These are not the looks you get with Dean Koontz or Walter Mosley books, not looks that register and forget in the same moment. No, if the book is "The Audacity of Hope," with Obama on the cover, the looks are different. Some lifting of the eyebrows, some lightening of the expression, some change of face that suggests not just recognition, but engagement.

Obama is trailed by a permanent cloud of buzz in which words like "smart," "handsome" and "presidential" figure prominently.

His response? Don't believe the hype. Obama is well aware that for many people he is, after only two years as a senator, just unformed clay they mold into the shape of their own political needs and wants. "I do hope people understand that I've got warts and will make mistakes," he says. "If they don't understand that, they should call my wife and she will be happy to outline those flaws for them."

It's a smooth laugh line, but it sets up a larger point: If people want to see change, they need to understand that change is not a man.

"Dr. King is one of my heroes... but I'm also mindful of the fact that it was a bunch of women who were willing to walk rather than ride the bus after doing somebody else's laundry and looking after somebody else's children that lifted up Dr. King... . I like to remind people that if you leave it up to the politicians, the problems in this country are not going to be solved. It's a group effort, and citizens have to be engaged if we're going to deal with these issues."

Paradoxically, it's the very fact that Obama says things like that -- that he speaks in complete sentences and pitch-perfect paragraphs and is willing to demand something more out of us than patriotic consumerism -- that draws people to him. He stirs some long dormant sense of the possible.

To put it another way, Obama doesn't sound very much like a politician.

"Audacity" is a book less about policy than vision, i.e., a different and more idealistic way of framing a nation that lately has seemed split along seams of red and blue.

As Obama puts it in one striking passage: "I imagine the white Southerner who growing up heard his dad talk about niggers this and niggers that but who has struck up a friendship with the black guys at the office and is trying to teach his own son different, who thinks discrimination is wrong but doesn't see why the son of a black doctor should get admitted into law school ahead of his own son. Or the former Black Panther who decided to go into real estate, bought a few buildings in the neighborhood, and is just as tired of the drug dealers in front of those buildings as he is of the bankers who won't give him a loan to expand his business. There's the middle-aged feminist who still mourns her abortion, and the Christian woman who paid for her teenager's abortion and the millions of waitresses and temp secretaries and nurse's assistants and Wal-Mart associates who hold their breath every single month in the hope that they'll have enough money to support the children that they did bring into the world."

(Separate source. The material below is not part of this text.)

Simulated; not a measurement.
{"material": "amorphous Ga₃₆Sn₃₅Zn₂₉ oxide", "family": "amorphous oxide semiconductors", "design": {"base": "Sn", "second": "Ga", "second_percent": 36, "third": "Zn", "third_percent": 29, "fourth": null, "fourth_percent": 0}, "nominal_atomic_percent": {"Ga": 14.23, "O": 60.47, "Sn": 13.83, "Zn": 11.46}, "method": "One cell of this glass, which learned potentials quenched from the melt and DFT then relaxed. One cell's values scatter about the glass's. Springs kept the hot anions from pairing. So fast a quench leaves more disorder than a real glass has, and the composition may really crystallise or unmix. VASP then calculated the cells in r²SCAN+rVV10 at one k-point, without spin. A cell counts as relaxed if no force is over 0.15 eV/Å. A learned potential proposes how the ions follow a strain or a field, and directions in which it slides are pinned. That can leave one cell's modulus a fifth too high. The moduli are Voigt's averages, an upper bound. Neighbours are counted within 1.32 times the cation's usual distance to its three nearest anions, and their means are over the cations. The mean bond length averages each kind of bond's median. The formation energy is from the elements' crystals and molecules, whose runs had their own cutoff and k-meshes, with no correction. The electrons' responses are plain r²SCAN's. The spectrum is of independent electrons on a finer mesh, with the empty bands raised by HSE06's shift. Tauc's line is fitted where α is 30,000 to 200,000 per cm, and no gap is given where it ends well below the cells' lowest transitions. The index is at 633 nm, from ε∞ in a finite field, with that spectrum's dispersion.", "check_against_measurements": {"summary": "Against measurements on dense films and bulk glasses of oxides and oxynitrides, this method's mean error, and its root-mean-square error in a change, were: density 1% low and 5% (45 cases); Young's modulus 18% low and 21% (29 cases); index 1% high and 3% (34 cases); dielectric constant κ 3% low and 37% (76 cases); Tauc gap 13% low and 23% (31 cases, and 1 with no value). Over amorphous materials of all sorts, they were 1% high and 2% for 50 bond lengths, and 1% high and 13% for 53 coordination numbers. No formation energy or thermal conductivity was compared.", "properties": {"density": {"bar": "met", "least_change_taken_as_resolved": "12%"}, "Young's modulus": {"bar": "missed, with an error in a change of 21% (23% among films), against a bar of 11% and 64% for predicting no change", "least_change_taken_as_resolved": "26%"}, "refractive index": {"bar": "missed, with an error in a change of 4.1% among films, against a bar of 3.5% and 19% for predicting no change", "least_change_taken_as_resolved": "7%"}, "dielectric constant κ": {"bar": "missed, with an error in a change of 37% (45% among films), against a bar of 15% and 90% for predicting no change", "least_change_taken_as_resolved": "57%"}, "mean bond length": {"bar": "missed, with an error in a change of 2.7% among films, against a bar of 2% and 22% for predicting no change", "least_change_taken_as_resolved": "4%"}, "mean coordination number": {"bar": "missed, with an error in a change of 13% (15% among films), against a bar of 10% and 69% for predicting no change", "least_change_taken_as_resolved": "17%"}}}, "atoms_in_the_cell": {"Ga": 14, "O": 61, "Sn": 14, "Zn": 12}, "density_g_per_cm3": 5.93, "youngs_modulus_gpa": 111.885, "mean_coordination": 4.975, "mean_bond_length_angstrom": 1.995, "formation_energy_ev_per_atom": -1.801, "bulk_modulus_gpa": 108.478, "shear_modulus_gpa": 42.122, "failures": [], "structure_from_the_learned_potential": {"cubic_cell_side_angstrom": 10.753, "positions_angstrom": {"Ga": [[3.604, 7.939, 4.158], [7.685, 4.49, 7.986], [0.092, 4.83, 1.4], [1.479, 8.058, 6.896], [5.177, 7.664, 0.575], [1.785, 3.559, 9.879], [5.64, 3.423, 3.36], [2.92, 2.532, 4.806], [1.991, 10.37, 4.222], [10.048, 0.289, 6.534], [8.665, 5.152, 3.737], [6.818, 3.358, 10.706], [7.075, 9.864, 0.377], [4.487, 5.324, 10.061]], "O": [[4.93, 5.765, 1.062], [10.406, 8.028, 7.074], [7.685, 7.471, 5.208], [4.321, 4.379, 8.499], [2.582, 5.404, 10.344], [6.789, 3.191, 6.996], [8.386, 2.402, 0.054], [10.206, 1.296, 2.152], [6.979, 6.037, 7.291], [6.894, 4.828, 9.68], [9.158, 8.832, 2.786], [9.435, 4.114, 2.39], [7.894, 6.413, 2.509], [4.42, 1.166, 1.806], [2.321, 8.68, 5.347], [2.466, 6.988, 8.065], [5.701, 2.287, 9.717], [2.177, 9.709, 7.795], [4.942, 8.989, 6.73], [1.672, 4.509, 2.276], [10.245, 10.504, 8.247], [6.652, 3.31, 1.811], [8.729, 2.31, 4.084], [6.573, 9.777, 4.46], [5.939, 9.035, 2.016], [5.05, 7.019, 9.433], [5.951, 1.773, 4.174], [0.8, 1.797, 9.521], [9.391, 3.897, 8.157], [3.319, 7.895, 0.728], [10.661, 6.694, 1.193], [2.965, 0.743, 5.478], [7.661, 8.849, 8.029], [10.369, 2.067, 6.233], [1.52, 3.903, 8.019], [8.261, 0.352, 6.213], [4.248, 6.258, 6.206], [5.615, 0.732, 6.884], [7.342, 0.424, 1.874], [3.16, 2.794, 0.121], [1.077, 9.554, 2.566], [1.145, 3.421, 4.852], [0.159, 4.07, 10.559], [3.777, 3.323, 6.274], [0.204, 10.666, 4.934], [1.294, 5.669, 6.082], [3.681, 9.717, 3.385], [5.306, 7.233, 3.991], [0.66, 8.762, 9.897], [6.756, 4.625, 4.316], [3.836, 3.556, 3.498], [10.343, 6.41, 4.062], [9.167, 4.895, 5.619], [8.991, 6.881, 9.526], [2.621, 10.67, 0.026], [1.903, 1.467, 3.382], [6.985, 7.925, 0.156], [8.901, 9.841, 10.658], [5.494, 10.214, 10.278], [2.286, 6.955, 3.237], [3.602, 1.261, 8.493]], "Sn": [[1.244, 10.659, 9.355], [9.534, 8.706, 8.977], [6.123, 6.11, 5.499], [3.778, 10.619, 7.028], [6.829, 9.797, 6.499], [10.727, 3.996, 6.637], [0.211, 7.797, 2.827], [10.722, 1.824, 4.107], [8.405, 2.22, 2.066], [5.059, 2.591, 7.771], [5.581, 0.12, 3.031], [7.253, 8.155, 3.329], [4.284, 1.05, 10.538], [2.921, 5.047, 7.151]], "Zn": [[1.95, 7.268, 10.063], [9.851, 2.7, 9.653], [7.039, 7.123, 9.011], [9.458, 6.856, 5.903], [3.031, 5.875, 1.655], [4.341, 7.558, 7.8], [9.758, 10.273, 1.616], [2.782, 9.528, 1.547], [7.43, 2.026, 5.522], [1.389, 5.311, 4.113], [8.604, 6.812, 0.687], [2.765, 2.7, 2.005]]}}, "structure_relaxed_by_dft": {"cubic_cell_side_angstrom": 10.719, "positions_angstrom": {"Ga": [[3.594, 7.909, 4.15], [7.662, 4.482, 7.954], [0.084, 4.809, 1.385], [1.466, 7.949, 6.849], [5.172, 7.636, 0.608], [1.777, 3.545, 9.843], [5.616, 3.437, 3.347], [2.919, 2.534, 4.78], [1.979, 10.344, 4.204], [10.025, 0.274, 6.506], [8.637, 5.126, 3.735], [6.805, 3.349, 10.671], [7.067, 9.851, 0.366], [4.488, 5.293, 10.044]], "O": [[4.93, 5.724, 1.088], [10.358, 8.018, 7.053], [7.633, 7.518, 5.226], [4.325, 4.366, 8.465], [2.574, 5.374, 10.322], [6.771, 3.176, 6.968], [8.359, 2.368, 0.049], [10.186, 1.304, 2.143], [6.951, 6.033, 7.266], [6.872, 4.833, 9.655], [9.124, 8.813, 2.772], [9.406, 4.086, 2.389], [7.871, 6.396, 2.519], [4.394, 1.185, 1.795], [2.293, 8.644, 5.32], [2.472, 6.947, 8.067], [5.697, 2.271, 9.67], [2.184, 9.646, 7.768], [4.93, 8.932, 6.674], [1.657, 4.48, 2.272], [10.223, 10.475, 8.226], [6.638, 3.303, 1.807], [8.686, 2.298, 4.076], [6.533, 9.763, 4.431], [5.883, 9.007, 2.001], [5.042, 7.005, 9.43], [5.893, 1.779, 4.17], [0.81, 1.779, 9.499], [9.368, 3.889, 8.145], [3.301, 7.847, 0.742], [10.626, 6.678, 1.185], [2.956, 0.743, 5.466], [7.627, 8.833, 8.039], [10.347, 2.06, 6.214], [1.527, 3.879, 7.975], [8.241, 0.321, 6.171], [4.218, 6.254, 6.162], [5.612, 0.709, 6.867], [7.295, 0.423, 1.872], [3.178, 2.801, 0.104], [1.049, 9.536, 2.524], [1.141, 3.447, 4.856], [0.138, 4.061, 10.505], [3.778, 3.326, 6.245], [0.196, 10.634, 4.89], [1.285, 5.719, 6.085], [3.656, 9.696, 3.374], [5.295, 7.206, 3.955], [0.658, 8.73, 9.893], [6.742, 4.616, 4.318], [3.812, 3.593, 3.478], [10.297, 6.399, 4.071], [9.124, 4.882, 5.623], [8.986, 6.842, 9.477], [2.627, 10.632, 0.022], [1.898, 1.482, 3.372], [6.996, 7.9, 0.181], [8.898, 9.83, 10.623], [5.481, 10.185, 10.223], [2.259, 6.932, 3.226], [3.578, 1.249, 8.456]], "Sn": [[1.261, 10.609, 9.311], [9.508, 8.681, 8.954], [6.094, 6.107, 5.48], [3.774, 10.567, 6.998], [6.824, 9.722, 6.46], [10.69, 3.995, 6.628], [0.203, 7.772, 2.825], [10.684, 1.84, 4.095], [8.375, 2.192, 2.061], [5.042, 2.571, 7.735], [5.538, 0.129, 3.02], [7.225, 8.145, 3.304], [4.278, 1.05, 10.495], [2.922, 5.039, 7.13]], "Zn": [[1.934, 7.234, 10.052], [9.822, 2.655, 9.616], [7.021, 7.089, 9.006], [9.393, 6.851, 5.903], [3.022, 5.835, 1.658], [4.33, 7.551, 7.805], [9.812, 10.231, 1.593], [2.774, 9.492, 1.535], [7.385, 1.994, 5.509], [1.386, 5.307, 4.106], [8.599, 6.802, 0.688], [2.758, 2.7, 1.984]]}}, "run_times": ["melt and quench on the learned potential PET-MAD-S 1.6 (with VASP's single points, to correct its pressure), 6 runs (96 to 101 atoms): 2,341 to 7,538 s each on 16 vCPUs (AMD EPYC, Intel Xeon).", "r²SCAN+rVV10 relaxation in VASP, 6 runs (96 to 101 atoms): 611 to 4,008 s each on 16 vCPUs (AMD EPYC).", "r²SCAN response to a field in VASP, 4 runs (96 to 101 atoms): 1,414 to 3,618 s each on 16 vCPUs (AMD EPYC, Intel Xeon).", "r²SCAN+rVV10 force constants in VASP, 4 runs (96 to 101 atoms): 1,345 to 2,418 s each on 16 vCPUs (AMD EPYC).", "r²SCAN+rVV10 elastic constants in VASP, 6 runs (96 to 101 atoms): 2,230 to 3,663 s each on 16 vCPUs (AMD EPYC).", "HSE06 levels in VASP, 4 runs (96 to 101 atoms): 376 to 675 s each on 16 vCPUs (AMD EPYC).", "r²SCAN optical spectrum in VASP, 4 runs (96 to 101 atoms): 2,043 to 3,478 s each on 16 vCPUs (AMD EPYC)."]}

It's a paragraph you cannot imagine from any other politician, if only because it acknowledges the humanity on both sides of some of the vexing questions of our time. More to the point, it acknowledges that human lives and, therefore, human challenges are complex and often contradictory, that there are truths beyond dogma and that sometimes, the other side has a point.

Suggest to Obama that all this makes him a politician willing to split the difference, to seek the middle ground, and he will disagree. He'll tell you he's a Democrat and he has certain "core principles" upon which he will not compromise. What you see in him, he says, is not centrism so much as just a willingness to listen to the other guy. Something we don't do much anymore.